WHAT YOU SHOULD DO:
Filter the records, keeping every line that has the string "shear".

RECORDS SUPPLIED:
Simulation summary

When a V_Ir[0] center (4-fold site) in tetragonal CaIr2Sn2 in #129 (30-atom host supercell) is calculated with r²SCAN, the avg. 1NN radial relaxation around the defect (+ outward, − inward) is -0.207 Å and the maximum displacement of a host atom from its unrelaxed position is 0.213 Å. When a V_O[0] center in monoclinic Cs2UO2Cl4 in #12 (36-atom host supercell) is calculated with PBEsol, the avg. 1NN radial relaxation around the defect (+ outward, − inward) is 0.355 Å and the maximum displacement of a host atom from its unrelaxed position is 0.362 Å. We ran r²SCAN on a V_C[0] center (site 4 of 4) in rhombohedral Zr6NbC7 in #166 (42-atom host supercell) and found that its avg. 1NN radial relaxation around the defect (+ outward, − inward) is 0.105 Å and its maximum displacement of a host atom from its unrelaxed position is 0.105 Å. We ran r²SCAN on a V_Sc[0] center (next to 2 Ag and 6 Al) in orthorhombic Sc4AgAl3 in #47 (32-atom host supercell) and found that its avg. 1NN radial relaxation around the defect (+ outward, − inward) is -0.368 Å and its maximum displacement of a host atom from its unrelaxed position is 0.419 Å. We ran r²SCAN on a V_P[0] center in rhombohedral InB4N4P in #160 (40-atom host supercell) and found that its avg. 1NN radial relaxation around the defect (+ outward, − inward) is 0.061 Å and its maximum displacement of a host atom from its unrelaxed position is 0.202 Å. When a neutral Ge vacancy (site 5 of 5) in Sn4Ge5Si7 in P3m1 (48-atom cell) is calculated with r²SCAN, the avg. 1NN radial relaxation around the defect (+ outward, − inward) is -0.408 Å and the maximum displacement of a host atom from its unrelaxed position is 0.473 Å. When a V_Sb[0] center in monoclinic La4SnSbSe2 in #10 (32-atom host supercell) is calculated with r²SCAN, the avg. 1NN radial relaxation around the defect (+ outward, − inward) is 0.014 Å and the maximum displacement of a host atom from its unrelaxed position is 0.044 Å. We ran PBEsol on a V_Sn[0] center in monoclinic ordered Sn0.2Ge0.2Si0.6 in #12 (30-atom host supercell) and found that its avg. 1NN radial relaxation around the defect (+ outward, − inward) is -0.745 Å and its maximum displacement of a host atom from its unrelaxed position is 2.294 Å. We ran r²SCAN on a Ta_W[0] center (site 1 of 2) in trigonal TaNb3W2C3 in #156 (36-atom host supercell) and found that its avg. 1NN radial relaxation around the defect (+ outward, − inward) is 0.016 Å and its maximum displacement of a host atom from its unrelaxed position is 0.024 Å. When a V_Pd[0] center in rhombohedral PdTe in #160 (30-atom host supercell) is calculated with r²SCAN, the avg. 1NN radial relaxation around the defect (+ outward, − inward) is -0.007 Å and the maximum displacement of a host atom from its unrelaxed position is 0.108 Å. We ran r²SCAN on a neutral Mo-on-Cu antisite (next to 4 Cu, 4 Mo and 4 Pt) in Mo3Pt2Cu3 in P-4m2 (32-atom cell) and found that its avg. 1NN radial relaxation around the defect (+ outward, − inward) is 0.018 Å and its maximum displacement of a host atom from its unrelaxed position is 0.059 Å. We ran r²SCAN on a V_Sr[0] center (4-fold site) in orthorhombic Sr5Ag2In in #69 (32-atom host supercell) and found that its avg. 1NN radial relaxation around the defect (+ outward, − inward) is 0.167 Å and its maximum displacement of a host atom from its unrelaxed position is 0.230 Å. We ran r²SCAN on a V_Au[0] center (site 1 of 3) in tetragonal La2Au4Al3Si in #115 (30-atom host supercell) and found that its avg. 1NN radial relaxation around the defect (+ outward, − inward) is -0.021 Å and its maximum displacement of a host atom from its unrelaxed position is 0.131 Å. We ran r²SCAN on a neutral Br vacancy in K4H2ClBr in P2/m (32-atom cell) and found that its avg. 1NN radial relaxation around the defect (+ outward, − inward) is -0.066 Å and its maximum displacement of a host atom from its unrelaxed position is 0.081 Å. We ran r²SCAN on a neutral N vacancy (site 3 of 6) in Ga5Al3N6As2 in P3m1 (48-atom cell) and found that its avg. 1NN radial relaxation around the defect (+ outward, − inward) is -0.242 Å and its maximum displacement of a host atom from its unrelaxed position is 1.156 Å. When a V_S[0] center in rhombohedral LiLuS2 in #166 (28-atom host supercell) is calculated with r²SCAN, the avg. 1NN radial relaxation around the defect (+ outward, − inward) is 0.025 Å and the maximum displacement of a host atom from its unrelaxed position is 0.092 Å.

{"formula": "NiSi", "sg": "Pmmn", "case": "P = 12 GPa", "xc": "GFN1-xTB (tight binding)", "remark": "doubtful: it relaxed to a cell whose proportions differ from the given one's by over 8%; without LO-TO splitting", "highest zone-center phonon [cm⁻¹]": 371, "experiment": "NiSi (Pnma): highest zone-centre phonon = 398 cm⁻¹ (film, Raman scattering at room temperature)"}
{"formula": "defect chalcopyrite ZnIn2Se4", "case": "(001) plane strained biaxially by +2%", "xc": "PET-OMAD-S (machine-learned potential)", "remark": "without LO-TO splitting", "highest zone-center phonon [cm⁻¹]": 207}
{"formula": "Hf2Zn", "sg": "I4/mmm", "xc": "PBEsol", "remark": "without LO-TO splitting", "highest zone-center phonon [cm⁻¹]": 168}
{"formula": "α-cristobalite SiO2", "case": "[110], [001] shear strain component = +2.25%", "xc": "non-SCC DFTB (tight binding)", "remark": "without LO-TO splitting", "highest zone-center phonon [cm⁻¹]": 1181, "experiment": "unstrained SiO2 (P41212): highest zone-centre phonon = 1196 cm⁻¹ (powder, infrared spectroscopy)"}
{"formula": "C", "sg": "Fd-3m", "xc": "SevenNet-0 (machine-learned potential)", "remark": "without LO-TO splitting", "highest zone-center phonon [cm⁻¹]": 1102, "experiment": "highest zone-centre phonon = 1332 cm⁻¹ (diamond, single crystal, T2g, Raman)"}
{"formula": "ZnHgS2", "sg": "P3m1", "xc": "optB88-vdW", "remark": "without LO-TO splitting", "highest zone-center phonon [cm⁻¹]": 314}
{"formula": "NaYAsBr", "sg": "R3m", "case": "at 2 GPa", "xc": "LDA", "remark": "without LO-TO splitting", "highest zone-center phonon [cm⁻¹]": 218}
{"formula": "1T-HfSe2", "case": "[11-20], [0001] shear strain component = +2.4%", "xc": "rev-vdW-DF2", "remark": "without LO-TO splitting", "highest zone-center phonon [cm⁻¹]": 210}
{"formula": "LiBaTiH6", "sg": "F-43m", "xc": "PET-OMat-S (machine-learned potential)", "remark": "without LO-TO splitting", "highest zone-center phonon [cm⁻¹]": 1389}
{"formula": "SiC", "sg": "R-3m", "xc": "GFN1-xTB (tight binding)", "remark": "without LO-TO splitting", "highest zone-center phonon [cm⁻¹]": 835, "experiment": "SiC (3-layer polytype, F-43m): highest zone-centre phonon = 795 cm⁻¹ (Raman)"}
{"formula": "Ge3Si", "sg": "C2/m", "case": "(100) biaxial strain, ε∥ = +1.6%, ε⊥ = 0", "xc": "PBEsol", "remark": "without LO-TO splitting", "highest zone-center phonon [cm⁻¹]": 430}
{"formula": "GeSSe", "case": "two-dimensional (2D) nanosheet", "xc": "PBEsol", "remark": "without LO-TO splitting", "highest zone-center phonon [cm⁻¹]": 365}
{"formula": "Cs2BaV4O12", "sg": "P4/mmm", "xc": "SevenNet-0 (machine-learned potential)", "remark": "without LO-TO splitting", "highest zone-center phonon [cm⁻¹]": 956}
{"formula": "SnSe", "case": "two-dimensional (2D) nanosheet", "xc": "PET-MAD-S 1.6 (machine-learned potential)", "remark": "without LO-TO splitting", "highest zone-center phonon [cm⁻¹]": 231}
{"formula": "LiIO3", "sg": "P63", "xc": "PBEsol", "remark": "without LO-TO splitting", "highest zone-center phonon [cm⁻¹]": 777, "experiment": "highest zone-centre phonon = 848 cm⁻¹ (single crystal, E1 polar mode, Raman)"}
{"formula": "InGaS2", "sg": "P-6m2", "xc": "PBE+D3", "remark": "without LO-TO splitting", "highest zone-center phonon [cm⁻¹]": 352}
{"formula": "YCd3", "sg": "Fm-3m", "case": "P = 4 GPa", "xc": "PET-OMat-S (machine-learned potential)", "remark": "without LO-TO splitting", "highest zone-center phonon [cm⁻¹]": 167}
{"formula": "PdCo3", "sg": "R-3m", "xc": "MACE-MPA-0 (machine-learned potential)", "remark": "without LO-TO splitting", "highest zone-center phonon [cm⁻¹]": 235}
{"formula": "In3PAs2", "sg": "Pmm2", "case": "-2% biaxial strain in the (001) plane", "xc": "PBEsol", "remark": "without LO-TO splitting", "highest zone-center phonon [cm⁻¹]": 322}
{"formula": "NiAs-type NbS", "case": "(0001) plane strained biaxially by +1%", "xc": "PBEsol", "remark": "without LO-TO splitting", "highest zone-center phonon [cm⁻¹]": 394}
{"formula": "CdZnTe2", "sg": "P3m1", "case": "(0001) plane strained biaxially by +3%", "xc": "PET-OMAD-S (machine-learned potential)", "remark": "without LO-TO splitting", "highest zone-center phonon [cm⁻¹]": 170}
{"formula": "WSeTe", "case": "two-dimensional (2D) nanosheet", "xc": "PET-OMat-S (machine-learned potential)", "remark": "without LO-TO splitting", "highest zone-center phonon [cm⁻¹]": 276}
{"formula": "B2NSb", "sg": "P-6m2", "xc": "rev-vdW-DF2", "remark": "without LO-TO splitting", "highest zone-center phonon [cm⁻¹]": 1025}
{"formula": "zinc-blende SiGe", "sg": "F-43m", "xc": "PBEsol", "remark": "without LO-TO splitting", "highest zone-center phonon [cm⁻¹]": 410, "experiment": "Si0.5Ge0.5 (diamond-type random alloy, Fd-3m): highest zone-centre phonon = 490 cm⁻¹ (film, 300 K, Raman scattering)"}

RESPONSE FOR THIS EXERCISE:
{"formula": "α-cristobalite SiO2", "case": "[110], [001] shear strain component = +2.25%", "xc": "non-SCC DFTB (tight binding)", "remark": "without LO-TO splitting", "highest zone-center phonon [cm⁻¹]": 1181, "experiment": "unstrained SiO2 (P41212): highest zone-centre phonon = 1196 cm⁻¹ (powder, infrared spectroscopy)"}
{"formula": "1T-HfSe2", "case": "[11-20], [0001] shear strain component = +2.4%", "xc": "rev-vdW-DF2", "remark": "without LO-TO splitting", "highest zone-center phonon [cm⁻¹]": 210}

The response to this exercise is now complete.